Test-driven development (TDD) is the red → green → refactor loop: write a failing test, write the minimum code to pass it, then clean up with the test as a safety net. The mechanics you know from Jest or Vitest carry straight over, but Rust adds one twist worth internalizing up front — because Rust is compiled and statically typed, your first “red” is often a compile error, not a failing assertion. This file shows how to run that loop comfortably in Rust, including how to get Vitest-style instant re-runs on save.

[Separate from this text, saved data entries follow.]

- aqueous-phase ligand exchange [In(CH3N5)(OH)(H2O)4]²⁺ + CH2N5⁻ → [In(CH2N5)(CH3N5)(OH)(H2O)3]⁺ + H2O, ligand, in any protonation state: 5-aminotetrazolate: LC-ωPBE-D3(BJ)/SMD//B3LYP-D4 with no outer waters (remark: the same calculation in ωB97M-V/SMD missed its lab check; the method's mean absolute error on like measurements is 8.8 log units) lg K for complex formation at 25 °C 7.4
- hydroxylated HfO2 (monoclinic) (-111), 2.3 terminal + 2.3 bridging OH/nm^2, reaction O-H* + SiMe3(NMe2) → O-SiMe3* + HNMe2 (first ligand exchange), surface cell area 1.31 nm²: r2SCAN+rVV10 (remark: this method missed its lab check on barriers; other bonds change too; the barrier may be largely the molecule's release from another site) Ea from the adsorbed state 0.75 eV, apparent activation energy (TS relative to the separated reactants) -0.51 eV, barrier for the back reaction of the adsorbed products 1.00 eV, energetic span δE, max(Ej − Ei) with state j after state i, desorption included 0.75 eV
- bare Cu2O(111), reaction Cu(hfac)* + H* (on O) → Cu vacancy holding 1 H + Cu(hfac)(g) at a top Cu atom (originally bonded to 1 O), 1.24 nm² cell: rev-vdW-DF2//r2SCAN+rVV10 (remark: not checked against measurements; its electronic state is in doubt) E_des(etch product) 2.55 eV
- interstitial O in amorphous In-Ga-Zn oxide (In:Ga:Zn = 1:1:2), at a site where it rests at charge 0 as a peroxide ion, with O bonded to Zn at 1.96 Å, In at 2.16 Å, and O bonded to Zn at 2.00 Å, Zn at 2.25 Å: DFT (r2SCAN) (remark: a learned potential made the glass; not checked against measurements, and a related check on crystals missed; a single hole may be bound too weakly; one site in one model) (0/-1) charge transition level below the CBM 0.45 eV, (-1/-2) charge transition level below the CBM 0.85 eV, acceptor ionization energy (0/-1) 0.98 eV, (-1/-2) charge transition level above the VBM 0.57 eV
- low-density a-InGaZnO4 (ρ = 5.53 g/cm³), O atom (bonded to 1 In and 3 Zn; 2.75 Å from the defect) at an O vacancy holding two H (charge +2; as one H on metal and a hydroxyl; the missing O was bonded to 1 In, 1 Ga and 1 Zn; nearest metals Zn at 1.9 Å, In at 2.1 Å, Ga at 2.7 Å, Zn at 3.4 Å and Zn at 3.4 Å): LAK on r2SCAN geometries (remark: such values missed their lab check; a learned potential made the glass; the sign means little, as η is near 1) ¹⁷O NMR quadrupolar coupling parameter C_Q -1.47 MHz
- amorphous Al2O3 surface bearing 7.2 OH groups per nm², reaction O-[C3H9Si]* + Mo(MeCp)(CO)2(NO) → O-Mo(CO)2(NO)* + [C3H9Si]MeCp (Mo(MeCp)(CO)2(NO) = dicarbonyl(methylcyclopentadienyl)(nitrosyl)molybdenum) at a full inhibitor layer of (dimethylamino)trimethylsilane (bound by SiMe3(NMe2) + H* → SiC3H9* + C2H7N; 2.7 per nm²), less one molecule per cell,, A = 1.11 nm², P = 10 Pa: transition-state theory on HSE06-D3(BJ)//r2SCAN+rVV10 (remark: not checked against measurements; one patch of a glass that a learned potential made; the slab has a lower form; with estimated vibrations) log10 of the forward rate constant from the adsorbed state (s⁻¹) at 250 °C -18.9
- wz-GaN with a cation-site La concentration of 8.33%, relaxed lattice parameters and positions (zero stress), one Ga44La4N48 SQS, no configurational averaging: DFT (r2SCAN) (remark: not checked against measurements) static relative permittivity εr normal to c at constant strain 11.20, clamped static relative permittivity along the c axis 12.54
- reactant complex of the gas-phase ligand exchange Ru(Me-amd)2(CO)2 + AlH3 → RuH(Me-amd)(CO)2 + AlH2(Me-amd), singlet; Me-amd: N,N'-dimethylacetamidinate: ωB97X-D3(BJ) Al–N distance (bond formed in the reaction) 2.02 Å, Al-N Mayer bond order (bond formed by the reaction) 0.50
- gas-phase reaction SeH(NiPr2) → SeH + NiPr2: a collision-limit estimate on ωB97M(2)//PBE0-D3(BJ) (remark: not checked against measurements) upper bound on log10(k∞/s⁻¹) at 200 °C -3.5, upper bound on log10(k∞/s⁻¹) at 300 °C 0.3, upper bound on log10(k∞/s⁻¹) at 400 °C 2.9
- tetragonal (P42/nmc) ZrO2 with Ce on 12.5% of the cation sites, clamped to the polar phase's (001) plane at +2% biaxial strain, in its own lowest orientation, one quasi-random Zr28Ce4O64 cell: DFT (PBEsol) (remark: not checked against measurements; the tetragonal cell is distorted, and is tetragonal only on average) tr(ε∞)/3 5.53
- amorphous multicomponent oxide with In, Ga and Zn cations in a mole ratio of 1:2:1, O vacancy (charge +1; the missing O was bonded to 1 Ga and 3 Zn; nearest metals Zn at 1.8 Å, Zn at 1.8 Å, Zn at 2.1 Å, Ga at 2.7 Å and In at 3.5 Å): HSE06 on r2SCAN geometries (remark: not checked against measurements; a learned potential made the glass; it may ionize in a larger cell; this form is never the stable one in HSE06) rms EPR linewidth ΔB_rms (whole pattern, In, Ga and H hyperfine structure) 19.4 mT, RMS field spread σB of the whole In, Ga and H EPR hyperfine pattern about its center of gravity (largest single-nucleus contribution excluded) 14.8 mT, spin participation number divided by the number of atoms in the cell (N ≈ 170) 0.052
- thermal ALD of IrSi on Si-terminated IrSi(011) (axes b < a < c) from Ir(EtCp)(cod), then SiH3Cl, doses: 10 Pa for 2 s then 100 Pa for 10 s, with 5 s purges, cod: 1,5-cyclooctadiene: a mean-field microkinetic model on RPBE//rev-vdW-DF2 (worse than guessing on published processes) (remark: this model missed its lab check; growth from the precursor alone may be false; the model has no sink for the precursor's carbon, so any that stays limits growth; some by-products' volatility is assumed; no growth of IrSi; that may be false, as this functional puts deposition too far uphill) net Ir loading per cycle at T = 300 °C 0.00 atoms/nm², net Si loading per cycle at T = 300 °C 0.00 atoms/nm², net Ir loading per cycle at T = 400 °C 0.00 atoms/nm², net Si loading per cycle at T = 400 °C 0.00 atoms/nm²
- vacancy left by removing one Ca atom from the Ca-terminated (010) surface of CrB-type CaSi, bulk-truncated surface, most stable termination: r2SCAN + transition-state theory with r2SCAN vibrations (remark: this method missed its lab check on pure metals' adatoms; uses lower magnetic states in which it wasn't relaxed) log10 of the single-defect diffusivity transverse to [001] in cm² s⁻¹ at 300 °C -16.0, log10 surface mass diffusivity δD [cm³/s], stoichiometric crystal, across [001], 100 °C -42.9, log10 surface mass diffusivity δD [cm³/s], stoichiometric crystal, across [001], 300 °C -31.1, log10 surface mass diffusivity δD [cm³/s], stoichiometric crystal, across [001], 400 °C -27.9
- reaction Ti(CH3CH(CH2)CH3)CpCl2* + H* → TiCpCl2* + CH3CH(CH3)CH3* on Al-terminated Al3Ti(110): rev-vdW-DF2 length of the breaking Ti-C bond in the transition state 2.35 Å, C-H bond length in the transition state (forming bond) 1.58 Å, ν‡ (magnitude of the imaginary frequency, fixed slab) 901 1/cm, net Bader charge on the adsorbate in the activated complex -1.21 e, zero-point energy contribution to the forward activation barrier 0.06 eV
- amorphous multicomponent oxide with In, Ga and Zn cations in a mole ratio of 5:1:6, O atom (bonded to 3 In and 1 Ga; 3.94 Å from the defect) at interstitial H (charge +1; as a hydroxyl; nearest metals Zn at 2.2 Å, Zn at 2.5 Å, In at 2.6 Å, In at 2.7 Å and Ga at 2.9 Å): DFT (r2SCAN) (remark: such values missed their lab check; a learned potential made the glass) ¹⁷O NMR quadrupolar coupling parameter C_Q 1.90 MHz, EFG asymmetry parameter η 0.89
- the gas-phase protolysis IrF6 + HN(CH3)2 → Ir(N(CH3)2)F5 + HF: transition-state theory with Eckart tunneling on ωB97M-V//ωB97X-D3(BJ) (remark: this method missed its lab check on rates; needs a change of spin, so may be far slower; strong spin-orbit coupling is left out) log10 of the reaction probability per collision (100 °C, quartet path, high-pressure limit) -3.5, log10 of the reaction probability per collision (200 °C, quartet path, high-pressure limit) -3.4, log10 of the reaction probability per collision (300 °C, quartet path, high-pressure limit) -3.3, log10 of the reaction probability per collision (400 °C, quartet path, high-pressure limit) -3.2
- CH4(ads) on Rh(211): detailed balance with unit sticking on optB88-vdW//rev-vdW-DF2 (remark: the same calculation in rev-vdW-DF2 missed its lab check on binding energies) desorption rate constant at 200 °C, log10(k/s⁻¹) 11.1, desorption rate constant at 300 °C, log10(k/s⁻¹) 11.4, desorption rate constant at 400 °C, log10(k/s⁻¹) 11.6
- Pca2₁ Hf0.5Zr0.5O2 with 6.25% Al on cation sites, compensated by vacancies on 1.56% of O sites, (001) film, -3% biaxial strain, Hf15Zr15Al2O63 SQS cell, homogeneous polarization switching via Pbcm with O crossing the cation planes: HSE06 on r2SCAN+rVV10 geometries (remark: not checked against measurements) polarization reversal barrier 122.4 meV per formula unit
- LaRuSi3 (I4mm, no. 107), r2SCAN-relaxed structure: r2SCAN+SOC areal ballistic conductance for transport normal to the (001) plane 0.527 ×10¹⁵ S/m², areal ballistic conductance for transport normal to the (100) plane 0.392 ×10¹⁵ S/m², areal ballistic conductance for transport normal to the (110) plane 0.376 ×10¹⁵ S/m², areal ballistic conductance for transport normal to the (101) plane 0.420 ×10¹⁵ S/m², areal ballistic conductance for transport normal to the (111) plane 0.394 ×10¹⁵ S/m²
- 4H-carborundum, carbon-site lanthanum, 4H polytype, off-center La on the hexagonal C site, charge state -1, free-carrier scattering neglected, defect concentration 1×10²⁰ cm⁻³, directionally averaged: HSE06 (partly with r2SCAN force constants) + T-matrix and Boltzmann transport (remark: the same calculation in r2SCAN missed its lab check on dopants that give free carriers; the defect's scattering is probably a little low; from a small supercell, whose images affect the defect strongly) relative lowering of the 300 K lattice thermal conductivity 75 %, 1/κ_defective − 1/κ_pristine at 300 K 6.4 m K/kW
- reaction NH3* + F* → NH2* + HF* on Ir(111) precovered with 13.6 F per nm², 1.03 nm² surface supercell: harmonic transition-state theory on optB88-vdW//rev-vdW-DF2 (remark: the same calculation in rev-vdW-DF2 missed its lab check on clean surfaces' barriers; only an estimate, as no saddle converged; may be too fast, as any rise to the separated fragments isn't counted) log10(kf/s⁻¹) at 200 °C, per site at unit coverages 1.3, log10(kf/s⁻¹) at 300 °C, per site at unit coverages 3.4, log10(kf/s⁻¹) at 400 °C, per site at unit coverages 4.9
- gas-phase reaction SiCl3N(C(CH3)(NCH3))(CH3) → CH3NC(CH3)NCH2 + SiHCl3: transition-state theory on ωB97M(2)//PBE0-D3(BJ) with Lindemann falloff (remark: the same calculation in ωB97M-V missed its lab check on main-group rates) log10 k(T, p) in s⁻¹ for T = 300 °C, p = 100 Pa, bath gas N2 -11.1
- the reaction NH3* + O* → NH2* + OH* on N-terminated ε-TaN(10-11): harmonic transition-state theory on r2SCAN+rVV10//rev-vdW-DF2 (remark: the same calculation in rev-vdW-DF2 missed its lab check on barriers) log10(kf/s⁻¹) at 200 °C, per site at unit coverages 3.9, log10(kf/s⁻¹) at 300 °C, per site at unit coverages 5.3, log10(kf/s⁻¹) at 400 °C, per site at unit coverages 6.3, log10 of the reverse reaction rate per site in s⁻¹ at unit coverages and 300 °C 4.5
- solution-phase equilibrium C5H7NO4²⁻ + [Ni(H2O)6]²⁺ ⇌ [Ni(C5H7NO4)(H2O)3]⁰ + 3 H2O (solvent: water), ligand, in any protonation state: L-glutamate: LC-ωPBE-D3(BJ)/SMD//B3LYP-D4 with no outer waters (remark: the same calculation in ωB97M-V/SMD missed its lab check; the method's mean absolute error on like measurements is 8.8 log units) lg K for complex formation at 25 °C 24.1
- clean In2O3(111) surface of the bixbyite phase, reaction In(OiPr)* + iPrOH(g) → In(OiPr)2* + H* (on O) at a top In atom (originally bonded to 5 O), surface unit cell of 1.78 nm²: HSE06-D3(BJ)//r2SCAN+rVV10 (remark: not checked against measurements; a state may be metastable) reaction energy for uptake of the ligand -1.69 eV
- reaction cod* → cyclo[CH2CH2CHCHCH2CHCHCH]* + H* on Al-terminated θ-CuAl2(001), cod: 1,5-cyclooctadiene: rev-vdW-DF2 length of the breaking C-H bond in the transition state 1.57 Å, ν‡ (magnitude of the imaginary frequency, fixed slab) 682 1/cm, net Bader charge on the adsorbate in the activated complex -2.20 e, zero-point energy contribution to the forward activation barrier -0.21 eV
- (001)-(2×1) surface of Si, clean away from the reaction site, reaction C(CH3)3* → H* + CH2C(CH3)2(g) (β-hydride elimination; the group's β H atom goes to a surface Si atom that is two bonds from its site) at the two atoms of one dimer (Si-C(CH3)3 and Si-H), surface cell area 2.36 nm²: rev-vdW-DF2//r2SCAN+rVV10 (remark: not checked against measurements; a state with two lone dangling bonds may have a lower, spin-polarized form) activation barrier 1.80 eV, barrier for the back reaction of the adsorbed products 1.03 eV, energetic span δE, max(Ej − Ei) with state j after state i, desorption included 1.85 eV
- bare RuAl(110) surface, Cl atom (in Cl3MoO; bonded to Mo, and to Ru of the surface) of reacted MoOCl4 (split into Cl3MoO (on Al and Ru) and Cl (on Al and Ru)), adsorbed at a surface density of 1.00 × 10¹⁴ per cm²: r2SCAN+rVV10 (remark: other products may be lower) chlorine–molybdenum bond length 2.36 Å, r(Cl_ads–Ru_surf) 2.40 Å, height along the surface normal, measured from the adsorbate-free slab's topmost heavy atom 2.5 Å
- δ-phase ZnCl2(100), reaction Zn(acac)2* → Zn vacancy + Zn(acac)2(g) at a top Zn atom (originally bonded to 4 Cl), surface unit cell of 1.82 nm²: r2SCAN+rVV10 (remark: not checked against measurements) E_des(etch product) 1.85 eV
- carbon (Fd-3m, no. 227), substitutional copper dopant, N↑ − N↓ equivalent to 2 μB at q = +1 and 3 μB at q = 0: HISS + one-dimensional multiphonon theory with HSE06 coupling (remark: the spin is unsure; from an extrapolated curve; other routes probably dominate; such values missed their lab check badly, and real capture can be far faster) σp (direct multiphonon, 300 K, q = 0) 8.3e-22 cm²
- Sc-doped, O-deficient tetragonal HfO2 (P42/nmc) with Sc on 6.25% of cation sites and compensating vacancies on 1.56% of O sites, in-plane cell vectors of the polar phase's (111) plane scaled by -1% biaxial strain, own orientation of lowest energy, one special quasi-random Hf30Sc2O63 cell: r2SCAN+rVV10 (remark: the tetragonal cell is distorted, and is tetragonal only on average) average AIM (Bader) charge of Sc 2.12 e, average AIM (Bader) charge of Hf 2.73 e, average AIM (Bader) charge of O -1.37 e
- the reaction CH3N(CH2)CHCN(CH2)CH3* → CH3N(CH2)CCHN(CH2)CH2* + H* on Ni-terminated δ-Ni2Si(100) (axes b < a < c): rev-vdW-DF2 (remark: not checked against measurements) reaction energy relative to isolated adsorbed species, without coadsorbate interactions 0.27 eV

A typical TDD session with Vitest. You start the runner in watch mode, and it re-runs the relevant tests every time you save.

slugify.test.ts
import { describe, it, expect } from "vitest";
import { slugify } from "./slugify";
describe("slugify", () => {
it("lowercases and hyphenates", () => {
expect(slugify("Hello World")).toBe("hello-world");
});
});
// slugify.ts — the very first stub, written to make the test *compile* but fail
export function slugify(title: string): string {
return "";
}

You launch the watcher once and leave it running:

Terminal window
npx vitest # watch mode by default in a TTY; `vitest run` is single-shot

The watcher reports a failure, you flesh out slugify, save, and within milliseconds it flips to green. The feedback loop is the product: you almost never type npx vitest a second time.

A few things a JavaScript developer relies on here:

  • A watch mode built into the runner (vitest, jest --watch).
  • Tests and code in separate files that the runner re-runs on change.
  • A failing test means an expect threw — there is no compile step that could fail first.

Rust keeps the first two ideas (with different tools) and changes the third.


The same slugify, grown test-first. The current stable toolchain is Rust 1.96.0 on the 2024 edition; cargo new selects it automatically, so nothing below pins an edition.

We will walk the loop in stages. Stage 0 is the failing-on-purpose starting point — a stub that compiles but does not work yet, using the todo!() macro:

src/lib.rs
/// Turns a human title into a URL slug.
pub fn slugify(title: &str) -> String {
todo!("not implemented yet")
}
#[cfg(test)]
mod tests {
use super::*;
#[test]
fn lowercases_and_hyphenates() {
assert_eq!(slugify("Hello World"), "hello-world");
}
}

cargo test gives us our red — a real, run-it-yourself failure:

running 1 test
test tests::lowercases_and_hyphenates ... FAILED
failures:
---- tests::lowercases_and_hyphenates stdout ----
thread 'tests::lowercases_and_hyphenates' panicked at src/lib.rs:3:5:
not yet implemented: not implemented yet
note: run with `RUST_BACKTRACE=1` environment variable to display a backtrace
failures:
tests::lowercases_and_hyphenates
test result: FAILED. 0 passed; 1 failed; 0 ignored; 0 measured; 0 filtered out; finished in 0.01s

Tip: todo!() (and its sibling unimplemented!()) are the idiomatic way to stub a function during TDD. They type-check as any return type — so fn slugify(..) -> String { todo!() } compiles — but panic when reached, which is exactly what makes the test fail. This is much cleaner than returning a dummy String::new() that might accidentally pass a weak test.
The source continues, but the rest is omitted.